The first reading from the Book of Exodus, is a story with which most of us are very familiar — Moses and the Burning Bush. There are, however, some subtleties within the reading that we may miss. Curiosity draws Moses to the bush. No doubt it is with some amazement that he hears the Voice of God emanating from the bush. God has chosen him to rescue His people and to lead them to that legendary “land of milk and honey.” But Moses hesitates, indicating both reluctance and uncertainty. This is a foreshadowing of the doubts and irreverence that will be shown later by the Israelites. It is as if God is making it clear to Moses — do this, but take care, and take care for I am and will always be.
St. Paul does not mince words in his letter to the Corinthians. Paul makes reference to the difficulties experienced by the Israelites. He states that “God was not pleased with most of them.” To make it absolutely clear, Paul continues that “These things happened as examples for us.” In Paul’s last statement in this scriptural passage he issues a warning that is so applicable to us for Lent — “Therefore, whoever thinks he is standing secure should take care not to fall.”
Although it may not be completely clear to the reader and the hearer of the Word, the parable reported in Luke’s Gospel addresses exactly the same issue that Paul wrote about. It is done, nevertheless, in the Lord’s inimitable style. Jesus has been teaching and imploring the crowd. In terms of historical context it is near the end of His ministry — His Crucifixion is fast approaching. The Lord is particularly disturbed by the way those who listen to Him are ignorant of the significance of His presence, the magnitude of this historical time.

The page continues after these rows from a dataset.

Simulation summary

formula & symmetry & system & functional & remark & average electron effective mass [m₀] & experiment \\
\hline
PbZrCa₂O₆ & No. 123 & - & DFT (PBEsol) & - & 0.31 & - \\
ordered ZnS₀.₈Se₀.₂ & No. 119 & biaxial ε_∥ = +2.4%, (001) plane & mBJ & - & 0.25 & - \\
ordered W₀.₇₅Mo₀.₂₅Se₂ & No. 25 & biaxial ε_∥ = +1.5%, (010) plane & optB88-vdW & doubtful & 0.68 & - \\
anhydrite (CaSO₄) & - & uniaxially strained by -1.6% along [100] & r2SCAN meta-GGA & - & 0.52 & - \\
Hf₃SnO₈ & No. 156 & biaxial ε_∥ = -1%, (101̄0) plane & DFT (PBEsol) & - & 1.17 & - \\
AlGaPSb & No. 24 & shear strain of +5.4% between the [100] and [001] directions & DFT (PBE) & - & 0.08 & - \\
Y₂PF₃ & No. 65 & at p = 2 GPa & GLLB-SC & - & 1.03 & - \\
Mn₂MgO₄ & No. 70 & - & WC & - & 0.98 & - \\
Cu6TaNbSe8 & P-42m & - & PBE+rVV10L & doubtful & 1.07 & - \\
AlScO₃ & No. 155 & - & DFT-LDA & - & 1.78 & - \\
Al₂B₂N₃P & No. 25 & at p = 1 GPa & SCAN & - & 0.45 & - \\
WMoSe3Te & P3m1 & - & rev-vdW-DF2 & doubtful & 0.76 & - \\
SiGe & Pmm2 & - & rev-vdW-DF2 & doubtful & 0.32 & - \\
Cu2O & Pn-3m & +2.4% biaxial strain in the (001) plane, other dimensions held & r2SCAN meta-GGA & - & 0.90 & unstrained Cu2O (cuprite, Pn-3m): electron mass = 0.99 m_e (polaron mass, uncorrected) \\
SnCaHf2O6 & Amm2 & - & DFT (PBE) & - & 0.86 & - \\
cubic AlSb & - & (111) plane strained biaxially by +3%, remaining dimensions unchanged & DFT (PBE) & doubtful & 0.05 & unstrained AlSb (F-43m): electron mass = 0.3 m_e (mean value) \\
NbLuO₄ & No. 115 & - & LAK & doubtful & 0.75 & - \\
PtPdRb₄C₄ & No. 12 & - & DFT (PBEsol) & doubtful & 0.35 & - \\
InSc₂YN₄ & No. 166 & uniaxially strained by -2.4% along [0001] & r2SCAN meta-GGA & - & 0.42 & - \\
PbZrO3 & Pnma & +1% uniaxial strain along [010] & DFT (PBE) & - & 0.43 & - \\
ordered W₀.₇₅Mo₀.₂₅O₃ & No. 38 & - & PBE+U & doubtful & 0.25 & - \\
AlB₃N₄ & No. 25 & at p = 1.5 GPa & vdW-DF-C09 & - & 0.72 & - \\
HgZn3Te4 & Amm2 & - & DFT (PBEsol) & - & 0.05 & - \\
ordered Ga₀.₆₂₅Al₀.₃₇₅N & No. 8 & uniaxially strained by -2% along [001] & DFT (PBEsol) & - & 0.23 & - \\
HfZrSi2O8 & I-4m2 & +1.6% biaxial strain in the (001) plane, other dimensions held & DFT (PBE) & doubtful & 2.42 & - \\
HfP₂S₆ & No. 43 & - & r2SCAN meta-GGA & doubtful & 1.84 & - \\
TlAg3Se2 & C2/m & - & DFT (PBE) & - & 0.22 & - \\
LiAsO₃ & No. 167 & biaxial ε_∥ = +0.5%, (0001) plane & GLLB-SC & - & 0.55 & - \\
tetragonal TiBaO₃ & No. 99 & uniaxially strained by -1% along [100] & optB86b-vdW & - & 0.63 & unstrained TiBaO3 (P4mm): electron mass = 6.5 m_e \\
GeSi₅C₆ & No. 157 & biaxial ε_∥ = +1%, (101̄0) plane & DFT-LDA & - & 0.34 & - \\
ordered In₀.₅Ga₀.₅Se & No. 156 & under uniaxial strain of +3% in the [112̄0] direction, other dimensions fixed & r²SCAN+rVV10 & - & 0.10 & - \\
Si₃Ge₂Sn & No. 156 & - & DFT-LDA & doubtful: the gap is so narrow that the bands may be inverted & 0.28 & - \\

Simply put, many scholars agree that we are that fig tree. The fig tree looks healthy; it appears to be complete; however, it produces no fruit. Jesus’ warning to us is particularly crucial during our Lenten appreciations — it is not the appearance of holiness — through prayer, fasting, and almsgiving — which is important. It is the fruits of our penitence that is important. If we, like the barren fig tree, merely play and look the part, we are falling short if we do not truly build on faith and holiness which will culminate during Holy Week and the Easter celebration.
Living as a Christian steward is a response to Jesus’ call to discipleship and holiness. The steward nonetheless must be on constant watch — constant preparation. Stewardship, like our foundations for Easter throughout Lent, is an ongoing journey — a daily exercise and challenge. We, too, must take care “not to fall.”